GE, which is shedding $200 billion in finance assets to focus on industrial manufacturing, earlier on Tuesday announced the $2.2 billion sale of its European private equity financing business to Japan's Sumitomo Mitsui Banking Corp. A day earlier, GE said it had agreements to shed its fleet management arm. A deal to sell its U.S. private equity lending business was disclosed earlier in the month.
Analysts have said the finance asset sales have garnered high deal prices so far, but it remains to be seen if future sales will realize the same value and allow GE to reap more than the $35 billion in proceeds it has targeted for share buybacks.
A hefty portion of the businesses that have yet to be sold are part of GE's North American commercial lending and leasing portfolio. Overall, GE's North American units are "highly coveted," Sherin said.
"Globally, we have strong businesses but they’re not as strong as some of these North American franchises," he said.

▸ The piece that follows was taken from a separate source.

Simulation summary

Within GGA-PBEsol, MoSi2 (C11b), (3 3 10)[1-10] symmetric tilt grain boundary (remark: not checked against measurements) is found to have a grain boundary energy per unit area of 2.200 J m-2. Within harmonic transition-state theory on optB88-vdW//rev-vdW-DF2, the surface reaction CH2CNC_ads → CH2C_ads + CN_ads at the Co/Si-terminated (100) surface of CoSi (remark: the same calculation in rev-vdW-DF2 missed its lab check on barriers) is found to have a log10 of the rate constant of the forward reaction in s⁻¹ at 200 °C of 3.3, a log10 of the rate constant of the forward reaction in s⁻¹ at 300 °C of 5.2, a log10 of the rate constant of the forward reaction in s⁻¹ at 400 °C of 6.5 and a log10 kb (s⁻¹ per site, unit coverages) at 300 °C of 8.1. Within ωB97M-V//ωB97X-D3(BJ), gaseous PdS (name: palladium monosulfide) (remark: not checked against measurements) is found to have a vertical ionization energy of 8.43 eV, an ionization energy (adiabatic) of 8.42 eV, an EA (vertical) of 1.86 eV, an EA (adiabatic) of 1.89 eV and a VDE (anion) of 1.90 eV. F-covered W(110) at a coverage of 4.7 F atoms/nm², starting from the clean surface (surface unit cell of 0.85 nm²) was studied in r2SCAN+rVV10, where its no. of broken back bonds (whole cell) equals 0.0. the reaction CH3NHC* → CH2NHC* + H* on Ir(111) was studied in optB88-vdW//rev-vdW-DF2 (remark: not checked against measurements), where its energy change of the surface reaction, each species adsorbed on its own equals 0.46 eV. Within ωB97M-V//ωB97X-D3(BJ), gaseous NbMe3 (name: trimethylniobium) is found to have a Nb 4d character of the added electron's orbital in the geometry-optimised anion of 92 %, a H 1s character of the added electron's orbital in the geometry-optimised anion of 6 % and an RMS radius of the excess-electron orbital in the relaxed anion of 1.4 angstrom. Within r2SCAN-D4//ωB97X-D3(BJ), the reaction C2H2(g) → 2 CH(g) (parent molecule: acetylene) (remark: not checked against measurements) is found to have a BDE(0 K) of 10.00 eV. Within LAK + Boltzmann transport with a constant relaxation time, RhGe4 (P3121) (r2SCAN structure) (remark: the same calculation in r2SCAN missed its lab check on Hall coefficients for a constant mean free path; so anisotropic that a polycrystal's value can lie far from the mean) is found to have an initial slope dρ_H/dB of the ordinary Hall resistivity for B ∥ a at 295 K (negative if electron-like) of 11.6 ×10⁻¹⁰ m³/C, a low-field ordinary Hall coeff. (295 K, B ∥ c, n-type negative) of 20.5 ×10⁻¹⁰ m³/C and an orientationally averaged weak-field ordinary Hall coefficient at 295 K of 14.6 ×10⁻¹⁰ m³/C. the aqueous cleavage of the Si-O bond of Si(NHSiH3)(OSiH3)(OH)-OSiH3 (a cluster model of silicon oxynitride) by F⁻ (3 further explicit waters, etchant at 1 mol/L, associative path) was studied in r2SCAN-D4/SMD//B3LYP-D4 (remark: this method missed its lab check), where its Gibbs free energy barrier at 25 °C (largest rise from the reactants or any preceding minimum) equals 57.5 kJ/mol and its lg(k/s⁻¹) per bond from Eyring theory at 25 °C and c(etchant) = 1 mol/L equals 2.7. an isolated pair of neutral Cu and Y atoms (lowest electronic state found, relative to the separate atoms) was studied in scalar-relativistic CCSD(T) (remark: not checked against measurements), where its energy relative to the separated atoms at R = 0.35 Å equals 4936.0 eV, its energy relative to the separated atoms at R = 0.4 Å equals 3447.5 eV, its energy relative to the separated atoms at R = 0.45 Å equals 2460.4 eV, its energy relative to the separated atoms at R = 0.5 Å equals 1794.6 eV, its energy relative to the separated atoms at R = 0.6 Å equals 1014.9 eV and its energy relative to the separated atoms at R = 0.7 Å equals 552.0 eV. amorphous TiO2 with one added Cu atom (q = +1, cell-to-cell mean) was studied in PBEsol on r2SCAN geometries (remark: not checked against measurements; a learned potential made the glass), where its activation barrier for moving 10 Å from the ground-state site equals 0.92 eV. Within r²SCAN, tetragonal (P42/nmc) HfO2 with Sr on 3.12% of the cation sites and compensating vacancies on 1.56% of the O sites (clamped to the polar phase's (111) plane at -3% biaxial strain, in its own lowest orientation, one quasi-random Hf31SrO63 cell) (remark: the same calculation in r2SCAN+rVV10 missed its lab check; the tetragonal cell is distorted, and is tetragonal only on average) is found to have a ΔE vs. polar Pca21 film of -0.6 meV per formula unit.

All told, since April 10 GE Capital has announced asset sales totaling $23 billion in ending net investment, GE's measure of assets that excludes non-interest bearing liabilities. With the most recent deals, GE hit a target of announcing $20 billion to $30 billion in asset sales during the second quarter.
"We’re going to have more announcements in the third quarter, and it will be more than we had in the second quarter," Sherin said. Sherin confirmed that meant exceeding $23 billion in second-quarter announced deals, but did not give a specific target.
Sherin reaffirmed GE's earlier goal to close deals for $100 billion in assets this year. The company has announced buyers for $68 billion in assets thus far.
GE had prioritized the sale of three businesses, Sherin said last month, of which only healthcare financial services remained without an announced buyer. An agreement for that business, which lends to private equity in healthcare as well as provides real estate loans to operators of assisted living facilities, is "in the near term, I hope," Sherin said on Tuesday.
GE's decision to sharpen focus on manufacturing of big-ticket items such as jet engines and power turbines won wide favor from investors who said the company's finance division, and the regulatory burden that came with it, was weighing down its stock valuation.
GE Capital's size and the potential risk from its lending portfolio has made it subject to government oversight. The company plans to apply next year to escape its designation as a systemically important financial institution, although Sherin said the path to do so was not entirely clear.
“We’re the first, there’s no specific process," he said. "We understand why we were designated as a systemic financial institution and if we address those factors ... we think we will be able to achieve that goal."
Some analysts have worried that rising interest rates or a drop in the stock market could hurt valuations for GE Capital's remaining assets.
Sherin said he is not particularly concerned about a slight rise in interest rates.
“A severe dislocation in financial markets of some type would slow us down, for sure,” Sherin said.